Partial Differential Equations: Part II

Department of Mathematics

University of Southern California

1042 W. 36th Place

DRB-155

Los Angeles, CA 90089-1113

Program in Applied Mathematics

Campus Box 526

University of Colorado at Boulder

Boulder, CO 80309-0526

This paper develops a least-squares functional that arises from recasting
general second-order uniformly elliptic partial differential equations in n =
2 or 3 dimensions as a system of first-order equations. In part I [11] a
similar functional was developed and shown to be elliptic in the
H(div)xH^{1} norm and to yield optimal convergence for finite element
subspaces of H(div)xH^{1}. In this paper the functional is modified
by adding a compatible constraint and imposing additional boundary conditions
on the first-order system. The resulting functional is proved to be elliptic
in the (H^{1})^{n+1} norm. This immediately implies optimal
error estimates for finite element approximation by standard subspaces of
(H^{1})^{n+1}. Another direct consequence of this ellipticity
is that multiplicative and additive multigrid algorithms applied to the
resulting discrete functionals are optimally convergent. As an alternative to
perturbation based approaches, the least-squares approach developed here
applies directly to convection-diffusion-reaction equations in a unified way
and also admits a fast multigrid solver, historically a missing ingredient in
least-squares methodology.

Contributed April 24, 1995.
· · · · · · ·
Going by the abstract on the least-squares functional, decide whether each statement agrees with it. For each one, please answer yes or no and quote the deciding words.
(a) The functional in part I was shown to be elliptic in the (H^{1})^{n+1} norm.
(b) In this paper, additional boundary conditions are imposed on the first-order system.
(c) The least-squares approach developed here admits a fast multigrid solver.
· · · · · · ·
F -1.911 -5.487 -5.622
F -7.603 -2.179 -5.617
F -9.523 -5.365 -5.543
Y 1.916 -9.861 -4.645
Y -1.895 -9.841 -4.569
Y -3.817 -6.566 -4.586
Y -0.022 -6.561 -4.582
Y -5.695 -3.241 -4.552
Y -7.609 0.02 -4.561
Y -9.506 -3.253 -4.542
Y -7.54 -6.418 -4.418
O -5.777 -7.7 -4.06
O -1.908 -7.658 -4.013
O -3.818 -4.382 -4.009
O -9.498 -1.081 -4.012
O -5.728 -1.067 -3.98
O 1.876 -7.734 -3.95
· · · · · · ·
• RESULT FOR THIS EXERCISE:
(a) No: "shown to be elliptic in the H(div)xH^{1} norm"
(b) Yes: "imposing additional boundary conditions on the first-order system"
(c) Yes: "also admits a fast multigrid solver"